Painting and sculpture entered the process in a related way. Simply put, pre-revolutionary experimental artists such as Kazimir Malevich and Vasilii Kandinskii viewed art as an essentially spiritual activity free of ideological or other restraints, and they and like-minded others continued to produce prolifically during the 1920s. But their view collided with the conception of art advanced by the likes of Vladimir Tatlin and Alexander Rodchenko—that the artist was essentially an engineer in the service of proletarian society, that his art must not only be beautiful, but useful. Acting on slogans like ‘art into life’ and ‘art is as dangerous as religion as an escapist activity’, these Constructivists produced works that not only celebrated the mechanistic, materialist world-view, but demonstrated how to implement it. Such thinking inspired art, not all of it strictly Constructivist, that ranged from the idealization of ordinary objects to a more noble representation of labourers.
The artistic currents also influenced architecture. One did not have to be a communist to envision a future world of skyscrapers and rationally designed, utilitarian working and living spaces. In the first half of the 1920s, economic scarcity largely limited innovation to the realm of conceptualization, but the ideas were imaginative and diverse—garden cities, symmetrical urban utopias, and high-rise apartment dwellings. After 1925, however, it became possible actually to carry out designs that fostered additional creativity. Everything from the redesign of household furniture to workers’ clubs and massive public buildings became the object of architectural scrutiny, and the Soviet pavilion was by far the most radical at the 1925 Paris Exhibition of Decorative Arts.

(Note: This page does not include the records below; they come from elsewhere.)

Estimates for ideal, clean interfaces

CaCd₂Sb₂(0001) (P-3m1)/ZrO₂(111) (Fm-3m) by estimated r²SCAN+rVV10 → interfacial work of separation 0.51 J m-2
Pm-3n V3Ge(100) on P63/mmc PtSn(10-11) by estimated r²SCAN+rVV10 → interfacial work of separation 3.37 J m-2
P3112 V6C5(0001) on Pm-3m LaPd3(111) by estimated r²SCAN+rVV10 → interfacial work of separation 3.28 J m-2
PtSn(10-10) (P6₃/mmc)/PdTe(10-10) (P6₃/mmc) by estimated r²SCAN+rVV10 → interfacial work of separation 1.85 J m-2
MoSi₂(101) (I4/mmm)/LaAlO₃(11-20) (R-3c) by estimated r²SCAN+rVV10 (remark: this method failed a lab check: work of separation) → interfacial work of separation 1.48 J m-2
PtIn₂(111) (Fm-3m)/Cr₂AlC(0001) (P6₃/mmc) by estimated r²SCAN+rVV10 → interfacial work of separation 2.87 J m-2
ZrS(001) (P4/nmm)/GaAs(100) (F-43m) by estimated r²SCAN+rVV10 (remark: this method failed a lab check: work of separation) → interfacial work of separation 0.41 J m-2
Pt(001)/YSi(111) stack by estimated r²SCAN+rVV10 (remark: this method has passed no lab check, and failed one on pairs that react) → interfacial work of separation 4.39 J m-2
Ni(001)/SrHfO₃(001) stack by estimated r²SCAN+rVV10 (remark: this method failed a lab check: a work of adhesion's change between two substrates) → interfacial work of separation 1.78 J m-2
NbGa₃(001) (I4/mmm)/InAs(100) (F-43m) by estimated r²SCAN+rVV10 (remark: this method failed a lab check: work of separation) → interfacial work of separation 2.13 J m-2
Mo(110) (Im-3m)/In₂Ge₂O₇(010) (C2/m) by estimated r²SCAN+rVV10 (remark: this method failed a lab check: work of separation) → interfacial work of separation 2.33 J m-2
ScB₁₂(110) (Fm-3m)/Pd₂B(101) (Pnnm) by estimated r²SCAN+rVV10 → interfacial work of separation 3.21 J m-2
NbO(110) (Pm-3m)/SrZrN₂(10-14) (R-3m) by estimated r²SCAN+rVV10 (remark: this method failed a lab check: work of separation) → interfacial work of separation 1.48 J m-2
Pb(001) on SrHfO3(001) (orthorhombic perovskite structure) by estimated r²SCAN+rVV10 (remark: this method failed a lab check: a work of adhesion's change between two substrates) → interfacial work of separation 0.55 J m-2
NiSi(001) (Pnma)/V₃Si(100) (Pm-3n) by estimated r²SCAN+rVV10 → interfacial work of separation 3.88 J m-2
Pm-3m ErMg(100) on F-43m AlSb(100) by estimated r²SCAN+rVV10 (remark: this method failed a lab check: work of separation) → interfacial work of separation 2.43 J m-2
Pm-3m NbRh3(100) on Pm-3m TiTc(100) by estimated r²SCAN+rVV10 → interfacial work of separation 4.97 J m-2
ZnS(100) (F-43m)/Na₂HgO₂(001) (I4/mmm) by estimated r²SCAN+rVV10 → interfacial work of separation 0.7 J m-2
Ti(10-11) (P6₃/mmc)/CuAu₃(111) (Pm-3m) by estimated r²SCAN+rVV10 → interfacial work of separation 3.94 J m-2
I4/mmm Gd2BiO2(001) on P21/c Pd7Se2(001) by estimated r²SCAN+rVV10 → interfacial work of separation 3.34 J m-2
Po(100) (Pm-3m)/Hf₂Ge(211) (I4/mcm) by estimated r²SCAN+rVV10 → interfacial work of separation 1.75 J m-2
AlN(10-10) (P6₃mc)/BeS(100) (F-43m) by estimated r²SCAN+rVV10 → interfacial work of separation 1.96 J m-2
Mo₅Si₃(100) (I4/mcm)/Tb(0001) (P6₃/mmc) by estimated r²SCAN+rVV10 → interfacial work of separation 3.65 J m-2
YPtSb(110) (F-43m)/K₂PtCl₆(100) (Fm-3m) by estimated r²SCAN+rVV10 → interfacial work of separation 0.99 J m-2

Approximate values: calculated results with some random noise added.

Here the segregation energy (from the interior of Ge) for F_i at the Si0.5Ge0.5/Ge(001) heterointerface (at a coverage of 1.55 × 10¹⁴ atoms cm⁻²) (remark: the alloy is an ordered stand-in) is given by approximate r2SCAN as -0.30 eV.
Approximate HSE06 | substitutional N on the P site at the In0.5Al0.5P/In0.5Ga0.5P(001) interface (at a coverage of 1.55 × 10¹⁴ atoms cm⁻²) | segregation energy (from the interior of In0.5Ga0.5P) | about -0.60 eV
If you need the segregation energy (from the interior of GaAs) for the Sc-for-Al or Sc-for-Ga substitution at the heterointerface of Al0.5Ga0.5As on (001)-oriented GaAs (at a coverage of 1.56 × 10¹⁴ atoms cm⁻²), approximate HSE06 gives about -0.11 eV.
With approximate HSE06, the segregation energy (from the interior of In0.25Ga0.75N) for substitutional S on the N site at the In0.25Ga0.75N/GaN(0001) interface (at a coverage of 2.85 × 10¹⁴ atoms cm⁻²) is about -0.15 eV.
Entry for the Te-for-As or Te-for-P substitution at the heterointerface of In0.5Ga0.5P on (001)-oriented GaAs (at a coverage of 1.56 × 10¹⁴ atoms cm⁻²): approximate r2SCAN segregation energy (from the interior of In0.5Ga0.5P) = about 0.0 eV.
In the case of the B-for-Ga or B-for-In substitution at the heterointerface of In0.5Ga0.5As on (001)-oriented InP (at a coverage of 0.72 × 10¹⁴ atoms cm⁻²), the segregation energy (from the interior of InP) from approximate r2SCAN is -0.11 eV.
Note that the approximate r2SCAN segregation energy (from the interior of Ge) for Ge on (001)-oriented Si0.25Ge0.75 with Zn occupying Ge or Si lattice sites at the interface (at a coverage of 0.79 × 10¹⁴ atoms cm⁻²) (remark: the alloy is an ordered stand-in) is about 0.05 eV.
Approximate r2SCAN predicts the segregation energy (from the interior of Ge) for Li_i at the GaAs/Ge(110) heterointerface (at a coverage of 1.46 × 10¹⁴ atoms cm⁻²) to be 0.04 eV.
For reference, the approximate r2SCAN segregation energy (from the interior of Al0.25Ga0.75As) for substitutional Te on the As site at the Al0.25Ga0.75As/GaAs(001) interface (at a coverage of 0.78 × 10¹⁴ atoms cm⁻²) is about -0.01 eV.
Q: What is the approximate HSE06 segregation energy (from the interior of Si) for Cl_i at the Si/Si0.75Ge0.25(001) heterointerface (at a coverage of 1.66 × 10¹⁴ atoms cm⁻²) (remark: the alloy is an ordered stand-in)? A: about -0.03 eV.
The approximate HSE06 data give the segregation energy (from the interior of In0.5Al0.5P) for S in place of P at the interface of In0.5Al0.5P on In0.5Ga0.5P(001) (1.55×10¹⁴ per cm²) as about 0.10 eV.

Estimated by a model fitted to DFT

Formula & Method & Remark & Work of separation (WoS) [J/m^2] \\
\hline
NbO(110) [Pm-3m]/CdSiAs2(101) [I-42d] interface & surrogate r²SCAN+rVV10 & this method failed a lab check: work of separation & 1.62 \\
Zr5Ge3(10-10) [P63/mcm]/TiW(110) [Fd-3m] [bcc (110)] interface & surrogate r²SCAN+rVV10 & - & 4.37 \\
CuAu(001) [P4/mmm]/CsCl(110) [Pm-3m] interface & surrogate r²SCAN+rVV10 & this method failed a lab check: work of separation & 0.59 \\
MgCu2(111) [Fd-3m]/MoO2(100) [P21/c] interface & surrogate r²SCAN+rVV10 & - & 1.94 \\
Mg(10-10) [P63/mmc]/MgS(100) [Fm-3m] interface & surrogate r²SCAN+rVV10 & this method failed a lab check: work of separation & 0.47 \\
Nb2AlC(0001) [P63/mmc]/SrAg5(0001) [P6/mmm] interface & surrogate r²SCAN+rVV10 & - & 2.95 \\
Cu3Al(100) [Pmmn]/CuInS2(101) [I-42d] interface & surrogate r²SCAN+rVV10 & this method failed a lab check: work of separation & 1.32 \\
TaN(11-20) [P-62m]/TaTe4(100) [P4/mcc] interface & surrogate r²SCAN+rVV10 & - & 0.44 \\
Ni3S2(21-31) [R32]/NbB2(0001) [P6/mmm] interface & surrogate r²SCAN+rVV10 & - & 3.32 \\
Hf2Te(100) [C2/m]/PrPt2(100) [Fd-3m] interface & surrogate r²SCAN+rVV10 & - & 2.34 \\
BaSnO3(110) [Pm-3m]/PbTiO3(100) [P4mm] interface & surrogate r²SCAN+rVV10 & - & 1.81 \\
MoSi2(001) [I4/mmm]/RbCl(110) [Fm-3m] interface & surrogate r²SCAN+rVV10 & this method failed a lab check: work of separation & 0.44 \\
Hf2S(10-10) [P63/mmc]/MoB(001) [I41/amd] interface & surrogate r²SCAN+rVV10 & - & 3.15 \\
Cmcm BaPd(111) on P63/mmc Ti2AlN(0001) & surrogate r²SCAN+rVV10 & - & 2.54 \\
HfIr3(100) [Pm-3m]/PtP2(100) [Pa-3] interface & surrogate r²SCAN+rVV10 & this method failed a lab check: work of separation & 4.51 \\
ErSb(100) [Fm-3m]/Ba2CaWO6(110) [I4/m] interface & surrogate r²SCAN+rVV10 & this method failed a lab check: work of separation & 1.32 \\
P63/mcm Ti5Si3(10-10) on Fm-3m ErSb(100) & surrogate r²SCAN+rVV10 & - & 2.34 \\
Ti2O(10-10) [P-3m1]/GeSe(100) [Pnma] interface & surrogate r²SCAN+rVV10 & this method failed a lab check: work of separation & 2.98 \\
Hf(10-11) [P63/mmc]/LaPd3(111) [Pm-3m] interface & surrogate r²SCAN+rVV10 & - & 3.2 \\
Ta2N(0001) [P-31m]/TbHg(111) [Pm-3m] interface & surrogate r²SCAN+rVV10 & - & 3.66 \\
P6/mmm YB2(10-11) on Fm-3m La(110) & surrogate r²SCAN+rVV10 & - & 1.91 \\
Pm-3m HfIr3(100) on R-3m KYS2(10-11) & surrogate r²SCAN+rVV10 & this method failed a lab check: work of separation & 1.66 \\
Sr3P2O8(0001) [R-3m]/BaO(100) [Fm-3m] interface & surrogate r²SCAN+rVV10 & - & 0.59 \\
Pm-3m ScPt(110) on Fd-3m ZrMo2(111) & surrogate r²SCAN+rVV10 & - & 3.68 \\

Surrogate-model predictions

When the HfMo2(110)/LiC(011) interface is calculated with surrogate r²SCAN+rVV10 (remark: this method failed a lab check: work of separation), the work of interfacial separation is 2.17 J m-2.
We ran surrogate r²SCAN+rVV10 on the orthorhombic perovskite-type YAlO3(100)/Al(001) interface (remark: this method failed a lab check: a work of adhesion's change between two substrates) and found that its work of separation (WoS) is 1.36 J m-2.
When the Ti3InN(111)/PdCu3(111) interface is calculated with surrogate r²SCAN+rVV10, the work of interfacial separation is 3.61 J m-2.
When the Mo(100)/NbP(001) interface is calculated with surrogate r²SCAN+rVV10, the work of interfacial separation is 4.33 J m-2.
When P-3m1 Zr5Te6(10-10) on R-3 CrI3(0001) is calculated with surrogate r²SCAN+rVV10 (remark: this method failed a lab check: work of separation), the work of interfacial separation is 0.29 J m-2.
When the ZnCl2(110)/YCuS2(100) interface is calculated with surrogate r²SCAN+rVV10, the work of interfacial separation is 0.68 J m-2.
When the C-terminated tungsten carbide-type WC(0001)/Cu3Au(111) interface is calculated with surrogate r²SCAN+rVV10 (remark: this method has passed no lab check, and failed one on pairs that react), the work of separation (WoS) is 3.79 J m-2.
When the MoSi2(110)/HfTe2(0001) interface is calculated with surrogate r²SCAN+rVV10, the work of interfacial separation is 0.83 J m-2.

NEP influenced the non-visual arts as well. In music, important emigrations weakened the ranks of classical composers, despite the emergence of Dmitrii Shostakovich in the mid-1920s. In popular culture, while Nepmen supported pre-revolutionary forms, jazz made its first inroads, but met with a mixed review from the party. In literature, the situation was different. A variety of poets and satirists—Vladimir Mayakovsky, Sergei Esenin, Boris Pasternak, Osip Mandelshtam, Anna Akhmatova, Marina Tsvetaeva, Mikhail Zoshchenko—evoked every emotion, from shocking society out of its bourgeois complacency to scoring the foibles of the new regime. Fedor Gladkov’s Cement was the first proletarian novel, but many others soon delved into the revolutionary experience. New works recounted heroic events and employed the genre of science fiction to put forward utopian and dystopian visions.

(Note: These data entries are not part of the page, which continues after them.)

Estimated by a model fitted to DFT

ML-HSE06 gives Ti on the Si sublattice adjacent to Sc at a site normally held by Si in HfSiO4 (space group I41/amd) (remark: shallow levels aren't counted) a transition level for 0/-1 relative to the VBM of 0.86 eV. ML-estimated HSE06 predicts that the 1NN complex of the H_i defect with an extra Li atom between lattice sites in β-Si3N4 (remark: shallow levels aren't counted) has a transition level above valence band (+2/0) of 2.33 eV. surrogate HSE06 predicts that interstitial O beside a Pt atom occupying a Si site in 4H-SiC (remark: shallow levels aren't counted) has a transition level above valence band (+1/0) of 0.34 eV. estimated HSE06 predicts that the Ca_Sc substitutional defect with the Cu-on-Sc substitution as its nearest neighbour in cubic Sc2O3 (space group Ia-3) (remark: shallow levels aren't counted) has a -1/-2 level, VBM-referenced of 1.98 eV. surrogate HSE06 predicts that the Ge vacancy next to one Cr atom in an interstitial position in diamond-cubic Ge (remark: shallow levels aren't counted) has a position of the -1/-2 level above the VBM of 0.53 eV. ML-HSE06 predicts that interstitial Fe next to interstitial vanadium (V, which isn't a vacancy) in diamond cubic Si (space group Fd-3m) (remark: shallow levels aren't counted) has a trap level E_t − E_v (2+/1+) of 0.31 eV. ML-predicted HSE06 predicts that interstitial Ga next to interstitial Na in wurtzite GaN (remark: shallow levels aren't counted) has an energy of the +4/+2 transition above the valence band top of 1.55 eV. estimated HSE06 predicts that the nearest-neighbour pair of the As-on-Si substitution and a single N interstitial in α-quartz SiO2 (remark: shallow levels aren't counted) has a ε(+1/0) above the valence band maximum of 1.76 eV. ML-predicted HSE06 gives Ta on Be's site next to a vacancy of Be in wurtzite BeO (space group P63mc) (remark: shallow levels aren't counted) a transition level above valence band (+1/0) of 4.3 eV. estimated HSE06 predicts that a complex of Al at a Hf site and an I atom occupying an O site in monoclinic HfO2 (space group P21/c) (remark: shallow levels aren't counted) has a transition level above valence band (+2/0) of 1.53 eV. surrogate HSE06 predicts that the Re_In-V_Ga complex in crystalline InGaZnO4, with Ga and Zn ordered in rows (remark: shallow levels aren't counted) has a ε(0/-1) − E_V of 2.66 eV. ML-estimated HSE06 gives the nearest-neighbour configuration of the Hf_Zr substitutional defect and one B atom in place of a host Zr atom in monoclinic ZrO2 (remark: shallow levels aren't counted) a ε(+1/0) above the valence band maximum of 0.69 eV.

About these data: all values are estimated by a machine-learned model of the named method and are neither calculated nor measured. Some random noise has been added.

The ML-r2SCAN result for the bulk-to-interface segregation energy of H at an interstitial site in the interfacial region of Hf3Si2 (U3Si2 type)/Si(111) (remark: an idealized interface) is about -1.8 eV.
In the case of the V(110)/LaInO3(100) junction incorporating H impurities at 1.4e15 cm⁻² (remark: this method failed a lab check: a work of adhesion's change between two substrates), the relaxed work of adhesion from ML-r2SCAN+rVV10 is about 1.78 J m-2.
The pair binding energy for neutral defects (energy cost of separating the pair) obtained with ML-HSE06 for Sr at a substitutional site complexed with Cd at a substitutional site (Sr_{Ge}–Cd_{Ge}) in Ge is about 1.6 eV.
In the case of a defect pair of an Au dopant on a Si site and a Cu dopant on a Si site in zinc blende SiGe (ordered alloy structure), the binding energy of the complex for neutral pair from neutral constituents (positive means attraction) from ML-HSE06 is 0.51 eV.
Evaluating the overall binding energy for the vacancy-centred BiC3V cluster in silicon (remark: all defects neutral) with ML-HSE06 gives about 3.8 eV.
The segregation energy that ML-r2SCAN assigns to a substitutional B atom at the plane of contact between HfRu and Si(001) (remark: an idealized interface) is -0.8 eV.
Going by ML-r2SCAN, the interface segregation energy (lowest-energy interface site minus semiconductor bulk site) for Mn at an interstitial site at the junction of GdSi (FeB type) and SiGe(110) (remark: an idealized interface) should be about -4.0 eV.
Method: ML-HSE06; property: pair binding energy (> 0 is attractive) for neutral defects; structure: a nearest-neighbor Ni_Si–P_O pair in zircon (ZrSiO₄); value: 3.4 eV.
If you need the interfacial dopant segregation energy for Sb at a site normally held by Si at the interface of SiGe(110) with an overlayer of Pt (remark: an idealized interface), ML-r2SCAN gives about -1.24 eV.
The ML-HSE06 functional places the binding energy Eb (neutral pair from neutral constituents, energy released on pairing) for vanadium in an interstitial position adjacent to a barium dopant on a hafnium site in hafnon (hafnium silicate) at 7.0 eV.
With the ML-r2SCAN functional, the impurity-modified work of separation for the TiN(001)/NbB(010) interface with Cl at 0.44 monolayer coverage (remark: not checked against measurements) works out to 0.36 J m-2.
The ML-HSE06 number for the binding energy (> 0 is attractive) for neutral defects of a defect pair of a substitutional Si impurity at the O site and Ag in an interstitial position (Si_O–Agᵢ) in bixbyite In₂O₃ (Ia-3, #206) is 1.5 eV.
For the complex formed by substitutional La on the Ge site and substitutional La on the Ge site (LaGe–LaGe) in zinc-blende Si0.5Ge0.5 (modeled as an ordered alloy), the binding energy of the complex (neutral pair from neutral constituents, isolated defects minus complex) at the ML-HSE06 level of theory is 1.3 eV.

Estimates for ideal, clean interfaces

1. Pmmn copper monotelluride (001)/I$\bar{4}$2m Cu$_2$CdSnTe$_4$(001) stack: ML-predicted r2SCAN+rVV10 (remark: this method failed a lab check: work of separation) work of separation 0.3 J/m²
2. Fm$\bar{3}$m iridium(100)/Pnma antimony trisulfide (100) stack: ML-predicted r2SCAN+rVV10 (remark: this method failed a lab check: work of separation) work of separation 2.4 J/m²
3. Fm$\bar{3}$m platinum(110)/R$\bar{3}$m Ge$_4$As$_2$Te$_7$(0001) stack: ML-predicted r2SCAN+rVV10 (remark: this method failed a lab check: work of separation) work of separation 2.2 J/m²
4. I4/mcm dinickel boride (110)/R$\bar{3}$m LiPb(01$\bar{1}$2) stack: ML-predicted r2SCAN+rVV10 work of separation 2.4 J/m²
5. Pm-3m CoAl(110) on Pm-3m ScPd3(110): ML-predicted r2SCAN+rVV10 work of separation 3.9 J/m²
6. P6$_3$/mmc osmium(0001)/Pm$\bar{3}$n Mo$_3$Ga(110) stack: ML-predicted r2SCAN+rVV10 work of separation 5.4 J/m²
7. I4$_1$/amd tungsten monoboride (112)/Cmce potassium peroxide (111) stack: ML-predicted r2SCAN+rVV10 (remark: this method failed a lab check: work of separation) work of separation 0.6 J/m²
8. Pm-3n Mo3Si(100) on P63/mmc Ti3AlC2(0001): ML-predicted r2SCAN+rVV10 work of separation 4.3 J/m²
9. Fm$\bar{3}$m indium monotelluride (111)/R$\bar{3}$m RbTbSe$_2$(0001) stack: ML-predicted r2SCAN+rVV10 (remark: this method failed a lab check: work of separation) work of separation 0.4 J/m²
10. potassium bromide (001)/nickel monoaluminide (110) interface: ML-predicted r2SCAN+rVV10 (remark: this method failed a lab check: a work of adhesion's change between two substrates) work of separation 0.4 J/m²
11. Pnma nickel monosilicide (001)/P$\bar{3}$m1 tantalum hemicarbide (0001) stack: ML-predicted r2SCAN+rVV10 work of separation 4.5 J/m²
12. Pm-3m YAg(110) on P3121 GeO2(10-11): ML-predicted r2SCAN+rVV10 (remark: this method failed a lab check: work of separation) work of separation 3.2 J/m²
13. P6$_3$/mmc SrCuAs(0001)/P$\bar{6}$2m CaAgAs(0001) stack: ML-predicted r2SCAN+rVV10 work of separation 1.9 J/m²
14. Pm$\bar{3}$m ScPt(111)/P4$_2$/mnm iridium oxide (101) stack: ML-predicted r2SCAN+rVV10 work of separation 4.5 J/m²
15. lanthanum phosphate (010)/aluminum(111) interface: ML-predicted r2SCAN+rVV10 (remark: this method failed a lab check: a work of adhesion's change between two substrates) work of separation 0.6 J/m²
16. I$\bar{4}$2d copper indium diselenide (101)/P6$_3$/mmc molybdenum diselenide (0001) stack: ML-predicted r2SCAN+rVV10 work of separation 0.2 J/m²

By the late 1920s, however, eclecticism in the arts came under as much fire as did gradualism in other spheres. Militants in the Komsomol, Institute of Red Professors, and a number of organizations such as RAPP (Russian Association of Proletarian Writers) grew impatient and pressed for a more rapid adoption of proletarian values. Youthful exuberance, idealism, and the results of protracted exposure to state propaganda inspired confrontations over a correct social politics and led to the removal of gradualists and the former bourgeoisie from positions of influence. In short, the pre-conditions of Stalinism that had emerged in politics and economics converged with a predisposition towards cultural revolution. At the end of the decade, the strategy of creating a new world-view shifted from inculcation to imposition.